[JIT] turn on the profiling executor (#41)

jiayisunx · web-flow · commit 750d6199235b · 2021-05-27T09:40:14.000+08:00
remove convbn folding in JIT path
diff --git a/intel_pytorch_extension_py/ops/__init__.py b/intel_pytorch_extension_py/ops/__init__.py
@@ -3,4 +3,3 @@
 from .lstm import *
 from .interaction import *
 from .embeddingbag import *
-from .jit import *
diff --git a/intel_pytorch_extension_py/ops/jit.py b/intel_pytorch_extension_py/ops/jit.py
diff --git a/tests/cpu/test_jit.py b/tests/cpu/test_jit.py
@@ -76,10 +76,6 @@
     IS_SANDCASTLE, load_tests, brute_pdist, brute_cdist, slowTest, \
     skipCUDANonDefaultStreamIf, skipCUDAMemoryLeakCheckIf
 
-torch._C._jit_set_profiling_mode(False)
-torch._C._jit_set_profiling_executor(False)
-
-# device = ipex.DEVICE
 device = 'cpu:0'
 SIZE = 100
 
@@ -117,6 +113,7 @@ def __init__(self, dim, in_channels, out_channels, **kwargs):
         self.conv = conv_module[dim](in_channels, out_channels, bias=False, **kwargs)
         self.bn1 = bn_module[dim](in_channels, eps=0.001)
         self.bn2 = bn_module[dim](out_channels, eps=0.001)
+
     def forward(self, x):
         return self.bn2(self.conv(self.bn1(x)))
 
@@ -140,6 +137,7 @@ def __init__(self, dim, in_channels, out_channels, **kwargs):
         torch.manual_seed(seed)
         self.conv1 = conv_module[dim](in_channels, out_channels, bias=False, **kwargs)
         self.conv2 = conv_module[dim](in_channels, out_channels, bias=False, **kwargs)
+
     def forward(self, x):
         return torch.cat((self.conv1(x),self.conv2(x)))
 
@@ -159,6 +157,7 @@ def __init__(self, dim, in_channels, out_channels, **kwargs):
         seed = 2018
         torch.manual_seed(seed)
         self.conv = conv_module[dim](in_channels, out_channels, bias=False, **kwargs)
+
     def forward(self, x):
         return torch.add(F.relu(self.conv(x), inplace=True),self.conv(x))
 
@@ -169,6 +168,7 @@ def __init__(self, dim, in_channels, out_channels, **kwargs):
         torch.manual_seed(seed)
         self.conv = conv_module[dim](in_channels, out_channels, bias=False, **kwargs)
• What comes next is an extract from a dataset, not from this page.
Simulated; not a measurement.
{"material": "amorphous Al₂Mg₂O₅ on GaN", "family": "amorphous insulators on GaN and silicon carbide", "design": {"channel": "GaN", "host": "Mg", "guest": "Al", "share": 0.5, "nitrogen": 0}, "what": "one periodic stack of amorphous Al₂Mg₂O₅ and GaN(0001), with two interfaces", "formula": "Al30Ga120Mg30H18N120O84", "method": "Quenched from the melt with the learned potential PET-MAD, and partly relaxed in r²SCAN with the channel's inner planes held. The barriers use this stack's line-up, HSE06 edges for the channel, and dielectric-dependent PBE0 edges for the vibrating glass. The channel is two mirrored halves, whose backs are capped with hydrogen and face each other across a gap.", "check_against_measurements": {"summary": "Barriers for holes were compared with 18 photoemission values from three groups, mostly of simple oxides on GaN. A change of insulator within one group's values was 0.63 eV off, against 1.03 eV for predicting no change, but among the metal oxides alone it was hardly better than predicting no change. Barriers for electrons failed the same check (1.6 eV off, no better than no change), and oxynitrides, the interface's own dipole and the other properties are unchecked.", "properties": {"barrier for holes": {"bar": "missed, with an error in a change of 0.63 eV, where 0.5 was allowed and predicting no change gives 1.03", "least_change_taken_as_resolved": "0.65 eV"}}, "failed": {"barrier for electrons": "an error in a change of 1.63 eV, against a bar of 0.50 and 1.60 for predicting no change"}}, "known_limit": "Against 12 measured cases on GaN and SiC, ten of this method's conduction edges were within about 0.8 eV, as often high as low. MgO's was about 3 eV too low, and that of an oxide of Al and Ti 1.5 eV too high. So a change in the barrier for electrons between insulators was no better than predicting none.", "caveats": ["By our own rule, a cell is partly crystallised if its 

40.4], [-6.95, 7.76, 40.4], [-4.28, 6.5, 40.38], [-6.31, 5.03, 39.32], [-2.24, 7.96, 39.32], [-3.54, 5.43, 37.94], [-5.01, 7.57, 37.94], [-3.77, 10.05, 37.94], [-7.74, 7.2, 37.94], [-2.21, 7.98, 36.5], [-6.34, 5.01, 36.5], [-4.27, 6.49, 35.58], [-6.96, 7.76, 35.45], [-4.56, 9.5, 35.44], [-7.98, 5.43, 34.4], [-6.5, 3.3, 34.41], [-3.05, 7.36, 33.35], [-5.47, 5.62, 33.38], [-5.77, 8.63, 33.26], [-7.82, 7.14, 32.3], [-3.7, 10.09, 32.3], [-5.0, 7.54, 30.94], [-3.52, 5.45, 30.88], [-2.28, 7.9, 30.79], [-6.24, 5.05, 30.9], [-3.7, 10.13, 29.43], [-7.83, 6.98, 29.49], [-5.87, 8.47, 28.57], [-5.42, 5.74, 28.5], [-3.2, 7.44, 28.3], [-9.46, 7.56, 41.45], [-10.94, 9.69, 41.45], [-11.97, 7.36, 40.4], [3.42, 5.63, 40.4], [-7.24, 10.76, 40.38], [-9.27, 9.29, 39.32], [-9.65, 5.83, 39.32], [-6.51, 9.69, 37.94], [-7.97, 11.83, 37.94], [-11.18, 7.92, 37.94], [2.63, 5.08, 37.94], [-9.62, 5.85, 36.5], [-9.3, 9.27, 36.5], [-7.24, 10.75, 35.58], [3.41, 5.63, 35.45], [-11.97, 7.37, 35.44], [-10.94, 9.69, 34.4], [-9.46, 7.56, 34.41], [-10.48, 5.23, 33.39], [-8.46, 9.9, 33.38], [-13.18, 6.53, 33.26], [2.56, 5.03, 32.31], [-11.1, 7.97, 32.3], [-8.0, 11.79, 30.96], [-6.49, 9.69, 30.9], [-9.74, 5.77, 30.91], [-9.24, 9.33, 30.89], [-11.14, 8.05, 29.45], [2.44, 5.05, 29.46], [-8.71, 12.72, 28.53], [-8.41, 9.9, 28.49], [-6.03, 11.48, 28.48]], "largest_force_eV_per_A": 0.039}, "notes_on_the_results": {"warnings": ["r²SCAN inverts InGaSb₂'s bands, at least with spin–orbit coupling, so its shifts are those of its p and s levels at Γ, which were told apart once beforehand. Its edges are less sure for that.", "The Fermi level has reached r²SCAN's own conduction band, whose carriers hold it back, so the barriers are less sure. The edges are read just behind the relaxed atoms.", "A negative barrier's size isn't reliable, since the edges were corrected after the charge had settled, and the k-mesh misses the band's extremum. It means that there is little or no barrier, and that the other is about the gap.", "The joined cell has rearranged, moving an atom of Sb in InGaSb₂ by 1.7 Å, and another search could end elsewhere."]}, "run_times": ["structure search with the learned potential PET-MAD and D3 (176 atoms): 533 s on 16 vCPUs (AMD EPYC).", "r²SCAN+rVV10 potentials and edges of a bulk crystal in our DFT code (4 atoms): 4 s on 16 vCPUs (AMD EPYC).", "HSE06 band edges of a bulk crystal in our DFT code (4 atoms): 6 s on 16 vCPUs (AMD EPYC).", "r²SCAN+rVV10 relaxation of a slab in our DFT code, 7 runs (80 to 176 atoms): 106 to 1,753 s each on 16 vCPUs (Intel Xeon).", "r²SCAN+rVV10 single point of a slab in our DFT code, 3 runs (176 atoms): 209 to 464 s each on 60 vCPUs (Intel Xeon).", "r²SCAN+rVV10 single point of a slab in our DFT code, 4 runs (80 to 96 atoms): 87 to 187 s each on 16 vCPUs (Intel Xeon)."]}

         self.bn = bn_module[dim](out_channels, eps=0.001)
+
     def forward(self, x):
         return F.relu(self.bn(self.conv(x)), inplace=True)
 
@@ -204,6 +204,7 @@ def __init__(self, dim, in_channels, out_channels, dest_shape, **kwargs):
         self.dest_shape = dest_shape
         self.conv1 = conv_module[dim](in_channels, out_channels, bias=False, **kwargs)
         self.conv2 = conv_module[dim](in_channels, out_channels, bias=False, **kwargs)
+
     def forward(self, x):
         a=torch.reshape(self.conv1(x), self.dest_shape)
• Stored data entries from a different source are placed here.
0.0048, 0.1927, 0.6934], ["O", 0.9914, 0.5384, 0.67], ["N", 0.5126, 0.3076, 0.8422], ["Zr", 0.662, 0.3222, 0.8721], ["O", 0.4118, 0.896, 0.8343], ["N", 0.3754, 0.8475, 0.9048], ["N", 0.0483, 0.0892, 0.8417], ["O", 0.8485, 0.3557, 0.8986], ["Zr", 0.0099, 0.4944, 0.8702], ["O", 0.3157, 0.2948, 0.7146], ["Zr", 0.355, 0.5845, 0.862], ["Zr", 0.5122, 0.3447, 0.9324], ["O", 0.7406, 0.9803, 0.8403], ["O", 0.4462, 0.5221, 0.7462], ["Sc", 0.1838, 0.671, 0.9294], ["Zr", 0.469, 0.1103, 0.8195], ["Zr", 0.3342, 0.2173, 0.871], ["O", 0.338, 0.1581, 0.9585], ["Zr", 0.3335, 0.5852, 0.7718], ["O", 0.6607, 0.8507, 0.665], ["N", 0.4786, 0.1919, 0.9001], ["Zr", 0.4642, 0.4252, 0.8109], ["O", 0.4759, 0.4787, 0.96], ["N", 0.7958, 0.3421, 0.7265], ["O", 0.6847, 0.9753, 0.9049], ["O", 0.623, 0.1414, 0.8518], ["O", 0.8398, 0.1559, 0.9606], ["O", 0.946, 0.7979, 0.7865], ["N", 0.1037, 0.3747, 0.7222], ["O", 0.1951, 0.6057, 0.8458], ["Zr", 0.3224, 0.0035, 0.6886], ["Zr", 0.0681, 0.2371, 0.8066], ["Zr", 0.399, 0.9808, 0.7548], ["N", 0.4422, 0.2489, 0.7823], ["O", 0.6746, 0.8439, 0.9601], ["O", 0.3399, 0.401, 0.8529], ["Zr", 0.3175, 0.4842, 0.9341], ["O", 0.8478, 0.477, 0.847], ["Sc", 0.5507, 0.945, 0.868], ["O", 0.0202, 0.6059, 0.7275], ["O", 0.5498, 0.7558, 0.8626], ["O", 0.4897, 0.9817, 0.9581], ["O", 0.3601, 0.1801, 0.6647], ["O", 0.6737, 0.3517, 0.6702], ["Zr", 0.2805, 0.2296, 0.7588], ["Zr", 0.8467, 0.6075, 0.8125], ["O", 0.483, 0.6233, 0.9075], ["O", 0.6246, 0.7473, 0.7138], ["Zr", 0.6799, 0.1727, 0.6964], ["Zr", 0.829, 0.008, 0.9364], ["O", 0.1731, 0.8329, 0.9549], ["Zr", 0.9752, 0.4175, 0.7539], ["O", 0.1951, 0.5191, 0.9008], ["O", 0.672, 0.3516, 0.9595], ["O", 0.8185, 0.6732, 0.669], ["N", 0.2583, 0.3634, 0.7891], ["O", 0.0639, 0.7507, 0.8282], ["O", 0.6486, 0.4733, 0.7237], ["Sc", 0.6547, 0.351, 0.7627], ["O", 0.9904, 0.3039, 0.8476], ["Zr", 0.8095, 0.8364, 0.6899], ["N", 0.5817, 0.0987, 0.7817], ["Zr", 0.0984, 0.9554, 0.818], ["O", 0.9169, 0.2228, 0.7767], ["N", 0.4401, 0.6197, 0.813], ["O", 0.8568, 0.738, 0.7261], ["Zr", 0.2416, 0.7556, 0.8118], ["N", 0.0084, 0.6475, 0.9048], ["O", 0.4707, 0.4828, 0.6697], ["Zr", 0.4972, 0.3403, 0.6932], ["N", 0.7396, 0.6762, 0.8436], ["O", 0.3189, 0.6481, 0.6684], ["O", 0.8674, 0.6649, 0.9571], ["O", 0.8439, 0.455, 0.7833], ["N", 0.3358, 0.6603, 0.9571], ["Zr", 0.5019, 0.8268, 0.9341], ["N", 0.697, 0.8431, 0.7755], ["Zr", 0.849, 0.4818, 0.9326], ["Zr", 0.7219, 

permittivity of 15.6. Of the structures in PBEsol, 60 began from random places, at charges of +3, +2, +1, 0 and −1. Where PBEsol left other forms near the best there, the lowest few were relaxed in r²SCAN too. That stage, with its finds carried to nearby charges, lowered the first supercell's own state by 0.07 eV at +1. Since the first supercell's size can decide between close structures, one more of them, at a charge of −1, was relaxed in r²SCAN in a larger one too. No clearly lower state came of that.", "Each charge's spin was chosen at a k-point that splits degenerate levels, and in PBEsol unless another came close there, so a higher one may be the true one.", "Only its likeliest places and some random ones were calculated, so a lower one may have been missed.", "Only the nearest neighbours are listed, so longer bonds may be left out.", "Every value leaves out spin–orbit coupling, which in r²SCAN hardly changes the host's gap.", "The host was relaxed with its symmetry kept. On a coarser k-mesh that both codes took, VASP's gap with the supercell's PAW files differs from our DFT code's in HSE06 by −0.010 eV (−0.2%), and in DD-RSH-CAM by +0.015 eV (+0.2%).", "DD-RSH-CAM's share of exact exchange comes from the electronic permittivity in r²SCAN, and wasn't made self-consistent. Fitted to the screening in the random-phase approximation on r²SCAN's bands, its inverse range is 1.45 Å⁻¹.", "The search can still miss a lower structure. In 91 settled defects of a random sample, twelve further random starting structures at each charge that they held lowered the least energy at some Fermi level by over 0.1 eV in 11, in r²SCAN's first supercell. The median of those falls was 0.4 eV (17% of the gap), and the largest 1.9 eV. One of them proved to be only scatter in the size correction, and at least one more didn't hold in the larger supercell. Counting unstable charges too, 27 of 424 states fell by over 0.1 eV. This record's values include no such further search.", "At a charge of +1, the stage with random starts replaced the search's earlier state, for a gain of under 0.5 eV. That earlier state didn't go on to any larger supercell or hybrid, where it could be the lower. We have run the hybrids with and without that stage on 68 such stable states. In the first supercell it lowered a hybrid's energy by 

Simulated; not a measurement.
{"property": "adsorption energy beyond DFT", "adsorbate": "SiH4", "adsorbate_name": "silane", "adsorbate_formula": "H4Si", "surface": "Ru(0001), with a full layer of H in fcc hollows", "series": ["Adsorption of the hydrides of Si, P, S and Cl on Ru(0001), with a full layer of H in fcc hollows, changing the element", "Adsorption of the chlorosilanes on Ru(0001), with a full layer of H in fcc hollows, changing the number of Cl", "Adsorption of the methylsilanes on Ru(0001), with a full layer of H in fcc hollows, changing the number of methyl groups", "Adsorption of the dimethylaminosilanes on Ru(0001), with a full layer of H in fcc hollows, changing the number of amino groups", "Adsorption of SiHx on Ru(0001), with a full layer of H in fcc hollows, changing the number of H", "Adsorption of the compounds SiX4 on Ru(0001), with a full layer of H in fcc hollows, changing the ligands", "Adsorption of the compounds MH4 on Ru(0001), with a full layer of H in fcc hollows, changing the central atom M", "Adsorption of SiH4 on Ru(0001), changing how the surface is ended"], "definition": "The energy of the slab with one adsorbate, less those of the relaxed clean slab and the free adsorbate, so that a negative one means binding. It has no zero-point, thermal or spin–orbit term.", "slab": "The slab was cut from the bulk crystal, with 4 atomic layers. The lowest 2 are held at the bulk's places. Its cell has 64 Ru and 16 H, and one adsorbate on one side, which is 0.99 per nm².", "structures": "A value beyond DFT is from single points on r²SCAN+rVV10's lattice and structures, and not at its own minimum. The structure with the adsorbate is the lowest found in which it stays whole, from poses that learned potentials proposed. No atom of it is within bonding distance of the surface, and it has no ordinary hydrogen bond.", "methods": {"RPA": "Exact exchange and the RPA's correlation on PBEsol's orbitals, with PAW, cutoffs of 570 eV for the orbitals and 200 eV for the response, and the DFT code's own corrections for that cutoff and for the mesh. It takes the whole slab, without spin, in a cell 24 Å high, with a shifted 2×2 mesh, and the free adsorbate in a box. The slab has Fermi–Dirac smearing of 0.1 eV.", "the functionals": "Plane-wave PAW DFT, with a dipole correction and Gaussian smearing of 0.2 eV, extrapolated to none. r²SCAN+rVV10 relaxed the slabs at a cutoff of 570 eV with a shifted 2×2 mesh, and their energies are single points with a shifted 3×3 mesh. rev-vdW-DF2 and vdW-DF2 each relaxed the lowest structure and its references again, with no search of its own (so a looser form may be lower in it) and with the slab scaled to its own lattice, at 510 eV (570 for vdW-DF2). The free adsorbate is in a box, at Γ with 0.01 eV of smearing. The DFT code's cutoffs are the middle of a smooth edge, and its single points have its search for lower electronic states. The slab's runs have no spin."}, "known_errors": {"beyond DFT": "This sort of face and adsorbate is unchecked against measurements. Against 16 measured energies of NH₃ and small organic molecules on Cu, Ag, Au and Pt, RPA erred by 0.12 eV (18%) on average, and missed our marks for changes between like cases; r²SCAN+rVV10 erred by 0.22 eV (31%) in the same cases. In tests of convergence alone, a finer mesh or a higher response cutoff moved the RPA by 0.01 eV (1%) on average.", "the functionals": "This sort of face wasn't checked against measurements. On others r²SCAN+rVV10 mostly bound small adsorbates too strongly, with mean errors of 23% for atoms, radicals and CO on bare metals, 31% for other molecules there and 41% on bare conducting compounds. Against the RPA on its own structures, on Cu, Ru, Mo and TiN, r²SCAN+rVV10 bound molecules more strongly by 0.42 eV on average (44%, in 38 cases), and atoms and radicals by 0.45 eV (12%, in 17). rev-vdW-DF2 did so by 21% and 13%. In 70 random cases, two searches that were at least as thorough as this one differed by over 0.05 eV in five (by up to 1.2 eV, or about 50%), and in a sixth only one of them found a minimum with the molecule whole. So a lower structure is missed in a few per cent or more. In 25 cases, 1.3 to 2 times the area moved the energy by 0.02 eV on average (1%), and 0.19 at most. On ten metallic faces two more held layers moved CO's and O's energies by 0.06 eV on average (2%), and by 0.13 at most."}, "adsorption_energy_eV": {"RPA": -0.16, "r²SCAN+rVV10": -0.22, "rev-vdW-DF2": -0.19, "vdW-DF2": -0.19}, "agreement": "All the methods agree on the sign.", "structure": {"about": "In Å, from the slab's nearest atom, with z along the outward normal.", "cell_ang": [[10.788, 0.0, 0.0], [-5.394, 9.343, 0.0], [0.0, 0.0, 24.0]], "adsorbate": ["Si 1.33 -0.77 2.98", "H 0.13 -1.47 2.48", "H 1.33 0.63 2.48", "H 2.55 -1.46 2.49", "H 1.33 -0.77 4.46"], "nearest_atoms_of_the_slab": ["H 0.00 0.00 0.00", "H 2.71 0.00 0.00", "H 1.35 -2.34 0.00", "H 1.35 2.34 0.01", "H -1.35 -2.34 0.01", "H 4.06 -2.34 0.01", "Ru 1.35 0.78 -1.03", "Ru 0.00 -1.56 -1.03", "Ru 2.70 -1.56 -1.03", "H -1.34 2.33 0.01"]}, "run_times": ["the RPA on PBEsol's orbitals, in the DFT code, 2 runs (80 to 85 atoms): 182 to 192 s each on one H200.", "the RPA on PBEsol's orbitals, for the free adsorbate, in the DFT code (5 atoms): 13 s on one H200."]}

         b=torch.reshape(self.conv2(x), self.dest_shape)
@@ -268,6 +269,7 @@ def __init__(self, in_channels, out_channels,dest_shape, **kwargs):
         torch.manual_seed(seed)
         self.linear = nn.Linear(in_channels, out_channels, **kwargs)
         self.dest_shape = dest_shape
+
     def forward(self, x):
         return F.relu(torch.reshape(self.linear(x),self.dest_shape), inplace=True)
 
@@ -288,6 +290,7 @@ def __init__(self,dim,in_channels, out_channels, **kwargs):
         torch.manual_seed(seed)
         self.linear = nn.Linear(in_channels, out_channels, **kwargs)
         self.bn = bn_module[dim](1, eps=0.001)
+
     def forward(self, x):
         return self.bn(self.linear(x))
 
@@ -299,6 +302,7 @@ def __init__(self,dim,in_channels, out_channels,dest_shape,**kwargs):
         self.linear = nn.Linear(in_channels, out_channels, **kwargs)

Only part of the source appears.